After cutting ties with Paez, some board members were set to offer the job to Goar, but protesters interrupted that meeting and demanded the search start from scratch.
A new search firm, DHR International, was hired, and an 11-member selection committee made up of board representatives, and community members was chosen to help in a new search.
Cassellius was at the helm of the state education department when Minnesota won its waiver from the federal No Child Left Behind Act, a $45 million Race to the Top Grant, and a $28.2 million federal public charter schools grant.
During her earlier stint working in the Minneapolis school district, she led a redesign of the secondary schools. She has also worked in Memphis Tenn., and served as superintendent of the East Metro Integration District, a special district in the Minneapolis-St. Paul region, according to her biography on the district’s website.
Graff, originally from Minnesota, has spent most of his career in Anchorage, where he has been superintendent since 2013. Last October, the city’s school board voted not to renew his contract, with the board president saying at the time that the district had “very aggressive goals” and needed a new leader at the top, according to the Alaska Dispatch News.
Graff started in Anchorage as an elementary school teacher in 1991. The Minneapolis school district said that during his tenure in Anchorage, Graff led the implementation of a new strategic plan, expanded pre-school and literacy programs, and partnered with more than 600 businesses.
Not everyone is happy with the process.
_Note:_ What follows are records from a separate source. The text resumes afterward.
Calculated properties

According to r²SCAN with half a core hole, an O atom (neighbours Zn at 1.96 Å (which has 4 O), In at 2.11 Å (5 O), In at 2.13 Å (5 O), Zn at 2.32 Å (4 O)) in low-density amorphous structure of InGaZnO4 at 4.75 grams per cubic centimetre (melt-quench model no. 3, without defects, 1 eV smearing, energy calibration from the experimental ZnO peak position) (remark: not checked against measurements; a learned potential made the glass) has a σ_peak (O K-edge absorption, 1st of 2 peaks) of 1.20 Mb and an oxygen K-edge photoabsorption cross section at peak 2 of 2 of 0.79 Mb.
According to LAK with a full core hole on r²SCAN geometries, an O atom (neighbours Zn at 1.91 Å (which has 4 O), Zn at 1.98 Å (4 O), Zn at 1.99 Å (4 O), Zn at 2.08 Å (5 O)) in a-In–Ga–Zn–O with cation ratio In:Ga:Zn = 1:3:6 (melt-quench model no. 1, without defects, 1 eV smearing, energy calibration from the experimental ZnO peak position) (remark: not checked against measurements; a learned potential made the glass) has a X-ray absorption cross section at the single peak of the oxygen K edge of 1.00 Mb.
According to LAK with a full core hole on r²SCAN geometries, an O atom (neighbours Ga at 1.90 Å (which has 5 O), Ga at 1.94 Å (4 O), Zn at 2.18 Å (4 O), In at 2.25 Å (5 O); 1.91 Å from the defect) at an O vacancy (charge +2; the missing O was bonded to 3 Ga; nearest metals Ga at 1.9 Å, Ga at 1.9 Å, Ga at 2.4 Å, Zn at 2.7 Å and Zn at 3.1 Å) in a-In–Ga–Zn–O with cation ratio In:Ga:Zn = 1:3:2 (convolved with a 1 eV broadening function, energies calibrated on the observed peak of ZnO) (remark: not checked against measurements; a learned potential made the glass) has a σ_peak (O K-edge absorption, 1st of 3 peaks) of 1.31 Mb, an oxygen K-edge photoabsorption cross section at peak 2 of 3 of 0.75 Mb and a σ_peak (O K-edge XAS, peak 3 of 3) of 0.56 Mb.
At the r²SCAN with a full core hole level, an O atom (neighbours In at 2.07 Å (which has 5 O), In at 2.12 Å (6 O), In at 2.23 Å (5 O), In at 2.28 Å (5 O); 2.43 Å from the defect) at an O vacancy (charge +2; the missing O was bonded to 3 In; nearest metals In at 2.1 Å, In at 2.4 Å, In at 2.5 Å, Ga at 3.1 Å and Zn at 3.5 Å) in amorphous In-Ga-Zn oxide (In:Ga:Zn = 5:1:3) (1 eV broadening, energy scale calibrated to ZnO's measured peak) (remark: not checked against measurements; a learned potential made the glass) shows a σ_peak (O K-edge absorption, 1st of 4 peaks) of 0.93 Mb, an oxygen K-edge photoabsorption cross section at peak 2 of 4 of 0.72 Mb, a σ_peak (O K-edge XAS, peak 3 of 4) of 0.72 Mb and a photoabsorption cross-section σ at O K-edge peak 4 of 4 of 0.54 Mb.
At the LAK with a full core hole on r²SCAN geometries level, an O atom (neighbours In at 2.17 Å (which has 6 O), In at 2.23 Å (5 O), In at 2.23 Å (5 O), In at 2.27 Å (6 O)) in amorphous In-Ga-Zn oxide (In:Ga:Zn = 10:1:1) (defect-free, quenched sample 4, 1 eV broadening, energy scale calibrated to ZnO's measured peak) (remark: not checked against measurements; a learned potential made the glass) shows a σ_peak (O K-edge absorption, 1st of 2 peaks) of 0.79 Mb and an oxygen K-edge photoabsorption cross section at peak 2 of 2 of 0.77 Mb.
At the r²SCAN with half a core hole level, an O atom (neighbours Ga at 1.86 Å (which has 4 O), In at 2.23 Å (6 O), In at 2.31 Å (5 O), In at 2.31 Å (6 O)) in In-Ga-O in the amorphous phase (In:Ga at. ratio 1:1) (melt-quench model no. 3, without defects, 1 eV smearing, energy calibration from the experimental ZnO peak position) (remark: not checked against measurements; a learned potential made the glass) shows a σ_peak (O K-edge absorption, 1st of 2 peaks) of 1.01 Mb and an oxygen K-edge photoabsorption cross section at peak 2 of 2 of 1.15 Mb.
At the r²SCAN with half a core hole level, the mean spectrum of 8 random O atoms in amorphous In-Ga-Zn oxide (In:Ga:Zn = 2:1:1) (defect-free, quenched sample 4, 1 eV broadening, energy scale calibrated to ZnO's measured peak) (remark: not checked against measurements; a learned potential made the glass) shows a σ_peak (O K-edge absorption, 1st of 3 peaks) of 0.89 Mb, an oxygen K-edge photoabsorption cross section at peak 2 of 3 of 0.80 Mb and a σ_peak (O K-edge XAS, peak 3 of 3) of 0.88 Mb.
According to r²SCAN with a full core hole, an O atom (neighbours Zn at 1.97 Å (which has 4 O), Zn at 1.99 Å (4 O), Zn at 2.01 Å (4 O), Zn at 2.03 Å (4 O)) in a-In–Ga–Zn–O with cation ratio In:Ga:Zn = 1:1:4 (melt-quench model no. 3, without defects, 1 eV smearing, energy calibration from the experimental ZnO peak position) (remark: not checked against measurements; a learned potential made the glass) has a σ_peak (O K-edge absorption, 1st of 2 peaks) of 1.45 Mb and an oxygen K-edge photoabsorption cross section at peak 2 of 2 of 0.48 Mb.
At the r²SCAN with a full core hole level, an O atom (neighbours Zn at 1.96 Å (which has 4 O), Zn at 2.06 Å (5 O), In at 2.11 Å (4 O), In at 2.17 Å (6 O)) in a-In–Ga–Zn–O with cation ratio In:Ga:Zn = 2:1:2 (melt-quench model no. 1, without defects, 1 eV smearing, energy calibration from the experimental ZnO peak position) (remark: not checked against measurements; a learned potential made the glass) shows a σ_peak (O K-edge absorption, 1st of 2 peaks) of 1.23 Mb and an oxygen K-edge photoabsorption cross section at peak 2 of 2 of 0.55 Mb.
At the r²SCAN with a full core hole level, an O atom (neighbours Zn at 1.91 Å (which has 5 O), Zn at 1.99 Å (4 O), Zn at 2.05 Å (4 O), In at 2.11 Å (5 O)) in In-Zn-O in the amorphous phase (In:Zn at. ratio 1:3) (melt-quench model no. 4, without defects, 1 eV smearing, energy calibration from the experimental ZnO peak position) (remark: not checked against measurements; a learned potential made the glass) shows a σ_peak (O K-edge absorption, 1st of 3 peaks) of 0.83 Mb, an oxygen K-edge photoabsorption cross section at peak 2 of 3 of 1.09 Mb and a σ_peak (O K-edge XAS, peak 3 of 3) of 0.64 Mb.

Board member Rebecca Gagnon was not pleased, reported the Minneapolis Star-Tribune.
“I feel like the search committee has taken on the responsibility of making the decision of who should be superintendent vs. who is qualified and should be considered by the board for superintendent,” Gagnon told the paper.
If Cassellius gets the Minneapolis job, she will join a number of former state education chiefs who are now running urban school districts. They include Chris Cerf, New Jersey’s former education commissioner, who is superintendent of the Newark, N.J., district; Deborah Gist, who left the Rhode Island job to run Tulsa, Okla., schools; and Brad Buck, who left the Iowa state job to run the Cedar Rapids school system.